TASK OBJECTIVE:
Check these statements against the message on Unicode and APIs. For each one, answer yes if it agrees with the message or no if it does not, and quote the exact words that decide it.
1. The current rc4 code carries out a proper utf8 to ucs conversion.
2. The original 1510 spec said nothing about non ascii characters.
3. The problem with Des can be easily fixed.

Unicode and APIs

Wed Sep 19 17:15:20 EDT 2007

My experience is that most of the core client side code works fine with
UTF8 - since this format is designed to work in a code space that
expects char* strings. Just pass in the utf8 to the char* params and
they get moved through the system fine. Remember that an ascii string
*is* UTF8 (just a limited subset of the char set). So flagging a string
as UTF8 is not really needed (what would u do different if you knew the
string was UTF8)

Things I know are broken:-

rc4-hmac wants UCS2LE in its s2k code and so you must do this conversion
in the rc4 code. The current rc4 code does this wrong, it does not do a
utf8 to ucs conversion it does a simple pad with extra 00 byte so any
chars outside the normal ascii range will be broken. This is probably
what was failing in the prior email exchange from Xu Qiang

I know that the rest works OK though - I used to have my own rc4-hmac
implementation (before the standard dist had it) and that did UTF8 to
UCS2LE conversion and that worked fine with japanese users and passwords
- my s2k function is at the end of this email

Des has a totally different issue. The original 1510 spec was silent on
non ascii characters. So different implementation did different things.
MS passed the unicode string through their UnicodeToOEMString function
this tries to convert the string to 8-bit ascii using whatever code page
is the default on the running system. This results in odd things: chars
that don't exist in the 8-bit space end up as '?', other 'european-like'
chars end up mapped but the other side of the conversation has to know
the conversion that was performed. Since it does not know the default
OEM code page on the KDC it cannot know - it can guess and it might be
right sometimes but usually isnt. This is not something that can be
easily fixed

I am not sure about the des salt story if there are non asci chars in
the user name

Obvioulsy  if you want to internationlize the UI that's a whole
different issue

------------------------------

krb5_error_code krb5_arc4_string_to_key(
	krb5_const struct krb5_enc_provider *enc,
	krb5_const krb5_data *string,
	krb5_const krb5_data *salt,
	krb5_keyblock *key)

EXERCISE DATA:
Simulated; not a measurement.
{"formula": "BaBi2Nb2O9", "space_group": "Cmc2_1", "property": "refractive index and optical absorption", "method": {"name": "r²SCAN by independent particles, moved to HSE06's gap, without excitons, local fields, phonons or spin–orbit coupling", "program": "dft", "known_error": "In our tests on 54 crystals with direct gaps over 1.2 eV, it missed the refractive index measured below the gap by 3% on average, while Abbe numbers were about a quarter too high, and absorption near the edge was often only half the measured."}, "notes": ["If p, d or f levels of Bi form a band edge, spin–orbit coupling mixes them, which can brighten a weak or forbidden transition, though not one that parity forbids, and can shrink the spread between polarisations.", "The onsets share the error of HSE06's gap. In our tests on 25 oxides of early transition metals to which it gave 2 to 4 eV, HSE06 missed the measured gap, mostly an edge of absorption, by 0.4 eV on average, and was usually too wide."], "values": {"refractive_index_at_long_wavelengths": 2.24, "electronic_permittivity": 5.04, "refractive_index_at_589_nm": 2.32, "refractive_index_at_589_nm_by_polarisation": {"along a": 2.32, "along b": 2.31, "along c": 2.31}, "birefringence_at_long_wavelengths": 0.003, "birefringence_at_589_nm": 0.006, "abbe_number": 24, "onset_of_direct_absorption_at_1_per_μm_eV": 4.49, "onset_above_band_gap_eV": 0.87, "onset_of_direct_absorption_at_10_per_μm_eV": 4.87, "direct_absorption_at_589_nm_per_μm": 0, "efficiency_of_an_ideal_solar_cell_0.5_μm_thick_by_direct_absorption_percent": 0.0}, "structure": {"cell": {"a": 25.064, "b": 5.643, "c": 5.69}, "sites": [["Ba", "4a", 0, 0.2496, 0], ["Bi", "8b", 0.2008, 0.2566, 0.1121], ["Nb", "8b", 0.0857, 0.2504, 0.5134], ["O", "4a", 0, 0.2464, 0.4849], ["O", "8b", 0.0783, 0.4992, 0.7362], ["O", "8b", 0.0802, 0.0008, 0.2351], ["O", "8b", 0.1596, 0.2608, 0.4707], ["O", "8b", 0.2498, 0.0048, 0.2986]], "relaxed_in": "r²SCAN", "starting_structure": "a calculated one from the Alexandria database"}, "ground_state": {"method": "r²SCAN", "program": "dft", "energy_above_hull_meV_per_atom": 0, "magnetic_order": "none"}, "notes_on_the_results": {"notes": ["Every transition is moved up by 0.95 eV, which makes the least direct gap 3.67 eV, as in HSE06. The band gap in HSE06 is 3.63 eV, and without phonons nothing is absorbed between the two.", "The transition across r²SCAN's least direct gap, at Γ, is forbidden or nearly so: its Kane energy 2|p|²/m is under 0.01 eV. The first transition at that point whose mean Kane energy is 1 eV or more lies 1.21 eV higher.", "Direct absorption that is under 1 per μm, but can still matter in a thick piece, begins at the least direct gap of 3.67 eV.", "Some polarisation reaches 1 per μm at 4.25 eV, and at 4.71 eV all of them do, a spread of 0.46 eV. By axis, it is first reached at 4.54 eV along a, 4.25 eV along b and 4.71 eV along c.", "Up to 11 eV, the mean ε₂, smoothed by 0.1 eV, has peaks of 9.5 at 6.0 eV and 5.5 at 8.8 eV.", "The remaining notes are on the crystal's structure and ground state.", "Without spin–orbit coupling, a wide gap in r²SCAN of an oxide of Bi is typically within about 10% of the measured edge of absorption."]}, "run_times": {"this_property": ["HSE06 single point with band energies (28 atoms, 36 k-points, bands at 4 k-points): 56 s on 16 vCPUs (AMD EPYC).", "r²SCAN single point with independent-particle optics (28 atoms, 48 k-points, 24-point k-mesh for the optics, 236 bands, k·p interpolation between the k-points): 3.5 min on 4 vCPUs (AMD EPYC).", "r²SCAN single point with independent-particle optics (28 atoms, 48 k-points, 1 k-point for the optics, 75 empty bands): 77 s on 4 vCPUs (AMD EPYC).", "Together these used 34 vCPU-minutes."]}}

ANSWER SPACE:
1. No: "it does not do a utf8 to ucs conversion"
2. Yes: "The original 1510 spec was silent on non ascii characters."
3. No: "This is not something that can be easily fixed"